### [WHAT YOU SHOULD DO]
Using the court decision excerpt on the Realwest share transfer, decide whether each statement below agrees with it, answering yes or no and quoting the words that settle the point.
1. Teitelbaum J. found that the transfer of the Realwest shares to TWL was only a change in the form of the investment.
2. The appellant had claimed a business investment loss.
3. Teitelbaum J. noted that a person who disposes of property still retains a legal interest in it.

### [EXERCISE PASSAGE]
═══

X. This characterization of the
facts, in Teitelbaum J.'s view, was "fallacious". He found that the
transfer of the Realwest shares to TWL pursuant to the s. 85 rollover did not
"constitute a mere change in the form of the investment but a change of
investment" (p. 266). In reaching this conclusion, he noted that the
appellant had claimed a business investment loss under ss. 38(c) and
39(1)(c). These sections permit the taxpayer to claim a business
investment loss that results from a disposition of property. Teitelbaum J.
noted that when a person disposes of property, they have alienated the property
to the point where they no longer retain a legal interest in that property.
Accordingly, Teitelbaum J. stated that "once a taxpayer has `disposed' of
an asset and claimed a business investment loss, he therefore should be
precluded from maintaining the position that this original investment vehicle
did not disappear, but merely changed its form" (p. 267). Teitelbaum J.

═══

### [SUPPLIED RECORDS]
Surrogate-model predictions for materials that may not exist (not calculations):

With ML-r²SCAN+rVV10, we obtain for a P6_3/mmc cobalt(0001)/Cm boron carbide (010) junction (remark: this method failed a lab check) a W_sep of 3.89 J/m^2.
With ML-r²SCAN+rVV10, we obtain for a P6_3/mmc tantalum disulfide (0001)/Fm-3m magnesium oxide (100) junction, lattice match 2 (remark: this method failed a lab check) a W_sep of 0.47 J/m^2.
With ML-r²SCAN+rVV10, we obtain for a Fm-3m copper(110)/P6/mmm yttrium diboride (10-11) junction (remark: this method failed a lab check) a W_sep of 2.88 J/m^2.
Calculations on a Fm-3m xenon(110)/Cc Cu2SiS3(010) junction with ML-r²SCAN+rVV10 (remark: this method failed a lab check) yield a W_sep of 0.13 J/m^2.
Calculations on a Fm-3m indium monotelluride (111)/P-3m1 palladium thiophosphate (0001) junction with ML-r²SCAN+rVV10 (remark: this method failed a lab check) yield a W_sep of 0.21 J/m^2.
Calculations on a Pnma dinickel germanide (001)/P6_3/mmc molybdenum ditelluride (0001) junction with ML-r²SCAN+rVV10 (remark: this method failed a lab check) yield a W_sep of 1.11 J/m^2.
With ML-r²SCAN+rVV10, we obtain for a P4/mmm platinum manganese (110)/P6_3/mmc ruthenium(0001) junction (remark: this method failed a lab check) a W_sep of 4.48 J/m^2.
Calculations on a P6_3/mmc vanadium aluminum carbide (0001)/Pmc2_1 InAlN2(010) [wurtzite (10-10)] junction with ML-r²SCAN+rVV10 (remark: this method failed a lab check) yield a W_sep of 3.61 J/m^2.
With ML-r²SCAN+rVV10, we obtain for a Fm-3m iridium(100)/Cmcm scandium monosilicide (111) junction (remark: this method failed a lab check) a W_sep of 5.39 J/m^2.
Calculations on a Pm-3m cesium chloride (100)/P4/nmm AgLaOS(102) junction, lattice match 2 with ML-r²SCAN+rVV10 (remark: this method failed a lab check) yield a W_sep of 0.53 J/m^2.
With ML-r²SCAN+rVV10, we obtain for an I4/mmm NbPd3(001)/I4/mmm strontium peroxide (001) junction (remark: this method failed a lab check) a W_sep of 5.96 J/m^2.
With ML-r²SCAN+rVV10, we obtain for Fd-3m LaRh2(110) on Fd-3m LiZn(111) (remark: this method failed a lab check) a W_sep of 2.54 J/m^2.
Calculations on a Pm-3m scandium trialuminide (111)/Cmcm BaPdS2(110) junction with ML-r²SCAN+rVV10 (remark: this method failed a lab check) yield a W_sep of 1.10 J/m^2.
Calculations on a Pmc2_1 AlGaN2(100) [wurtzite (11-20)]/P-3m1 praseodymium oxyselenide (0001) junction with ML-r²SCAN+rVV10 (remark: this method failed a lab check) yield a W_sep of 2.16 J/m^2.
Calculations on a Fm-3m strontium telluride (100)/P4mm barium titanate (110) junction with ML-r²SCAN+rVV10 (remark: this method failed a lab check) yield a W_sep of 0.67 J/m^2.
Calculations on a P3_121 beryllium fluoride (10-10)/Fm-3m praseodymium dihydride (111) junction with ML-r²SCAN+rVV10 (remark: this method failed a lab check) yield a W_sep of 1.42 J/m^2.
Calculations on a Fm-3m barium telluride (100)/I-42d CuBS2(110) junction with ML-r²SCAN+rVV10 (remark: this method failed a lab check) yield a W_sep of 0.32 J/m^2.
Calculations on P42/n Hf3Ge(100) on Cc Cu2SiS3(010) with ML-r²SCAN+rVV10 (remark: this method failed a lab check) yield a W_sep of 2.93 J/m^2.
Calculations on Fm-3m NaF(100) on I4/mmm Mn3Ga(001) with ML-r²SCAN+rVV10 (remark: this method failed a lab check) yield a W_sep of 0.55 J/m^2.
With ML-r²SCAN+rVV10, we obtain for a Pna2_1 bismuth indate (100)/R-3c tellurium trioxide (10-11) junction (remark: this method failed a lab check) a W_sep of 2.34 J/m^2.
Calculations on Fm-3m Co(100) on P42/m La2Pd2O5(100) with ML-r²SCAN+rVV10 (remark: this method failed a lab check) yield a W_sep of 1.72 J/m^2.
With ML-r²SCAN+rVV10, we obtain for a Fd-3m magnesium aluminate (110)/P4_2/mnm magnesium hydride (110) junction (remark: this method failed a lab check) a W_sep of 1.56 J/m^2.
Calculations on I4/mmm In(101) on Pnma CaTiO3(010) with ML-r²SCAN+rVV10 (remark: this method failed a lab check) yield a W_sep of 0.65 J/m^2.
With ML-r²SCAN+rVV10, we obtain for a Fm-3m calcium fluoride (110)/P4/nmm Ba2OTe(001) junction (remark: this method failed a lab check) a W_sep of 0.42 J/m^2.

═══

### [EXPECTED ANSWER]
1. No: "constitute a mere change in the form of the investment but a change of investment" is preceded by "did not".
2. Yes: "the appellant had claimed a business investment loss".
3. No: "they no longer retain a legal interest in that property".